The undeniable, harsh, fact of the matter is that there is almost no demand outside of academia for someone who has graduated with a degree in anthropology, literature, philosophy, sociology, history, gender studies, queer studies, art history, black studies, etc., to work specifically in those fields. Each year, thousands of college students graduate in fields for which there is no demand, i.e., no jobs, and are still living in their parents’ homes. In the United States, many of them are saddled with a gargantuan college debt that goes towards paying the universities, which ruthlessly exploit them with high tuitions, hidden fees, and ridiculously priced textbooks. Many such graduates, not having learned their lesson (ironic), stick around to get an advanced degree in those same arid fields, thereby prolonging childhood even longer and avoiding adult responsibilities.

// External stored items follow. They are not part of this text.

Mo -0.001 0.581 16.855
Mo -1.576 8.614 16.855
Mo 1.574 8.614 16.855
Mo -0.001 3.778 17.191
Mo -1.576 11.811 17.191
Mo 1.574 11.811 17.191
Mo -3.152 6.834 18.464
Mo -0.001 6.834 18.464
Mo 3.15 6.834 18.464
Mo -3.152 9.975 18.459
Mo -0.001 9.975 18.459
Mo 3.15 9.975 18.459
Mo -0.001 3.777 19.731
Mo -1.576 11.81 19.731
Mo 1.574 11.81 19.731
Mo -0.001 0.579 20.065
Mo -1.576 8.612 20.065
Mo 1.574 8.612 20.065
Re -3.151 9.221 6.023
Mo 1.574 4.2 6.456
Mo -1.536 4.284 6.498
Mo -0.042 12.317 6.498
Mo -1.644 7.448 7.015
Mo 0.067 15.481 7.015
Mo 1.575 7.339 7.092
Mo -0.017 2.48 7.499
Mo -1.56 10.513 7.499
Mo 1.575 10.6 7.548
Mo -3.152 5.591 8.124
Mo 0.007 5.566 8.11
Mo 3.142 5.566 8.11
Mo 0.011 8.637 8.735
Mo 3.138 8.637 8.735
Mo -3.152 8.639 8.817
Mo -1.583 3.7 9.419
Mo 1.575 3.712 9.388
Mo 0.006 11.733 9.419
Mo -1.571 6.797 10.029
Mo 1.575 6.793 10.047
Mo -0.006 14.83 10.029
Mo -0.018 1.85 10.612
Mo -1.559 9.883 10.612
Mo 1.575 9.873 10.623
Mo -0.001 4.953 11.234
Mo -1.576 12.986 11.234
Mo 1.575 12.978 11.222
Mo -3.152 8.027 11.881
Mo 0 8.031 11.869
Mo 3.149 8.031 11.869
Mo -1.579 3.091 12.47
Mo 1.575 3.095 12.452
Mo 0.002 11.124 12.47
Mo -1.575 6.184 13.13
Mo 1.575 6.183 13.135
Mo -0.002 14.217 13.129
Mo 0 1.229 13.72
Mo -1.577 9.262 13.719
Mo 1.575 9.26 13.719
Mo 0 4.35 14.284
Mo -1.577 12.383 14.284
Mo 1.575 12.383 14.274
Mo -3.152 7.413 15.009
Mo -0.001 7.412 15.005
Mo 3.15 7.412 15.005
Mo -3.152 10.499 15.473
Mo -0.001 10.496 15.481
Mo 3.15 10.496 15.481
Mo -1.577 5.632 16.266
Mo 1.575 5.633 16.267
Mo -0.001 13.665 16.265
Mo -1.577 5.631 20.657
Mo 1.575 5.631 20.657
Mo -0.001 13.664 20.657
Mo -3.152 10.499 21.437
Mo -0.001 10.499 21.437
Mo 3.15 10.499 21.437
Mo -3.152 7.412 21.91
Mo -0.001 7.412 21.91
Mo 3.15 7.412 21.91
Mo -0.001 4.35 22.64
Mo -1.577 12.383 22.64
Mo 1.574 12.383 22.64
Mo -0.001 1.228 23.199
Mo -1.576 9.261 23.199
Mo 1.574 9.261 23.199
Mo -1.576 6.186 23.797
Mo 1.574 6.186 23.797
Mo -0.001 14.219 23.797
Mo -1.576 3.1 24.465
Mo 1.574 3.099 24.465
Mo -0.001 11.133 24.465
Mo -3.152 8.031 25.034
Mo -0.001 8.031 25.034
Mo 3.15 8.031 25.034
Mo -0.001 4.95 25.68
Mo -1.576 12.983 25.68
Mo 1.574 12.983 25.68
Mo -0.001 1.858 26.3
Mo -1.576 9.891 26.3
Mo 1.574 9.891 26.3
Mo -1.576 6.801 26.915
Mo 1.574 6.801 26.915
Mo -0.001 14.834 26.915
Mo -1.576 3.704 27.545
Mo 1.574 3.704 27.545
Mo -0.001 11.737 27.545
Mo -3.152 8.654 28.105
Mo -0.001 8.654 28.105
Mo 3.15 8.654 28.105
Mo -3.152 5.549 28.745
Mo -0.001 5.549 28.745
Mo 3.15 5.549 28.745
Mo -0.001 2.459 29.432
Mo -1.577 10.492 29.432
Mo 1.574 10.492 29.432
Mo -1.577 7.437 30.032
Mo 1.575 7.437 30.032
Mo -0.001 15.47 30.032
Mo -1.577 4.393 30.625
Mo 1.574 4.393 30.626
Mo -0.001 12.426 30.626
Mo -0.002 9.249 31.053
Mo -3.151 9.251 31.053
Mo 3.149 9.252 31.053
Mo -3.152 6.088 31.65
Mo -0.001 6.088 31.649
Mo 3.15 6.087 31.65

Insert my standard rant about bullshit degrees here.  Too many of these “studies” degrees are pure corral litter, suitable only for enriching lawns, and yet stupid kids keep signing up for them.  It’s fraud, a particularly egregious and cynical fraud, foisted on these stupid kids by the education establishment.

The article concludes:

Because the majority of universities and community colleges have been primarily subsidized by the governments (local state governments spend about $86 billion on higher education every year, and this does not take into account the federal subsidies, totaling $200 billion), there has been for decades a proliferation of those institutions. Even so, some colleges may be closing their doors for financial reasons, a portent of things to come, and on top of that, some conservatives are arguing that, since universities have become indoctrinating centers for totalitarian ideology, they should be defunded altogether by the government (indeed, some departments exist solely for the purpose of indoctrination, Gender Studies being the most obvious).

Get government out of education!  That will pop the bubble right damn now.

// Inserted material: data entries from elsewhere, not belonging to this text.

Ga 13.134 9.753 9.284
Ga -7.487 13.003 9.282
Ga -3.749 12.978 9.285
Ga -0.01 12.981 9.284
Ga 3.735 12.968 9.284
Ga 7.473 12.981 9.281
Ga 11.255 13.024 9.28
Ga 9.315 16.13 9.287
Ga -9.362 16.217 9.291
Ga -1.875 16.239 9.285
Ga 1.849 16.236 9.284
Ga 5.603 16.235 9.276
Ga -5.625 16.26 9.277
Ga -7.339 19.481 9.276
Ga -3.732 19.478 9.281
Ga 3.701 19.465 9.28
Ga 21.089 -0.001 10.498
Sb 1.057 0.545 10.499
Ga 11.242 0.007 11.714
Ga 18.534 0.013 11.729
Ga 16.9 3.244 11.717
Ga 20.657 3.191 11.709
Ga 5.644 3.261 11.715
Ga 9.391 3.254 11.715
Ga 13.128 3.252 11.714
Ga 1.931 3.376 11.724
Ga -3.726 6.485 11.715
Ga 0.017 6.471 11.722
Ga 3.756 6.524 11.719
Ga 7.513 6.509 11.715
Ga 11.262 6.503 11.715
Ga 15.013 6.497 11.715
Ga -5.618 9.738 11.715
Ga -1.88 9.739 11.714
Ga 1.874 9.737 11.715
Ga 5.634 9.749 11.713
Ga 9.383 9.752 11.713
Ga 13.134 9.753 11.714
Ga -7.487 13.003 11.715
Ga -3.749 12.978 11.714
Ga -0.01 12.981 11.715
Ga 3.735 12.968 11.713
Ga 7.473 12.981 11.715
Ga 11.255 13.024 11.716
Ga 9.315 16.13 11.708
Ga -9.362 16.217 11.706
Ga -1.875 16.239 11.715
Ga 1.849 16.236 11.714
Ga 5.603 16.235 11.72
Ga -5.625 16.26 11.722
Ga -7.339 19.481 11.724
Ga -3.732 19.478 11.72
Ga 3.701 19.465 11.718
Se 9.286 18.371 12.636
Se -9.353 18.438 12.662
Se 0.082 2.183 12.757
Se 3.791 2.185 12.87
Se 7.526 2.167 12.867
Se 11.26 2.169 12.88
Se 14.999 2.157 12.855
Se 18.736 2.154 12.907
Se -1.87 5.404 12.873
Se 5.643 5.436 12.869
Se 9.388 5.422 12.874
Se 13.134 5.417 12.875
Se 16.883 5.415 12.871
Se 1.914 5.51 12.948
Se -3.75 8.656 12.877
Se -0.006 8.658 12.861
Se 3.766 8.688 12.877
Se 7.512 8.673 12.877
Se 11.259 8.67 12.874
Se 15.005 8.663 12.874
Se -5.622 11.9 12.875
Se -1.878 11.902 12.88
Se 1.861 11.9 12.878
Se 5.612 11.899 12.883
Se 9.374 11.919 12.86
Se 13.13 11.919 12.865
Se -7.48 15.149 12.891
Se -3.748 15.146 12.859
Se -0.012 15.144 12.878
Se 3.721 15.137 12.856
Se 7.439 15.113 12.91
Se 11.244 15.167 12.899
Se -1.859 18.402 12.878
Se 1.834 18.396 12.884
Se 5.497 18.358 12.949
Se -5.529 18.38 12.957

Regardless of the reason, it seems that the university bubble will inevitably collapse and some have already even predicted the “crash.” The writing is on the wall. There will be many within academia who will howl about how essential colleges are and how relevant are their particular fields, but the bubble will inevitably collapse.

All bubbles do.

Stein’s Law applies here too:  Something that can’t continue, won’t continue.  I hadn’t thought of the current higher education nonsense as a bubble before.  I find it difficult now to think of it as anything else.

We don’t see here any speculation as to when the education bubble might pop, other than “soon.”  It can’t come soon enough to suit me.  My kids are all educated and working, but I have one grandchild in college (in a pre-med program, so at least learning something useful) and another reaching college age in a year.  I’d like their education to be worth something.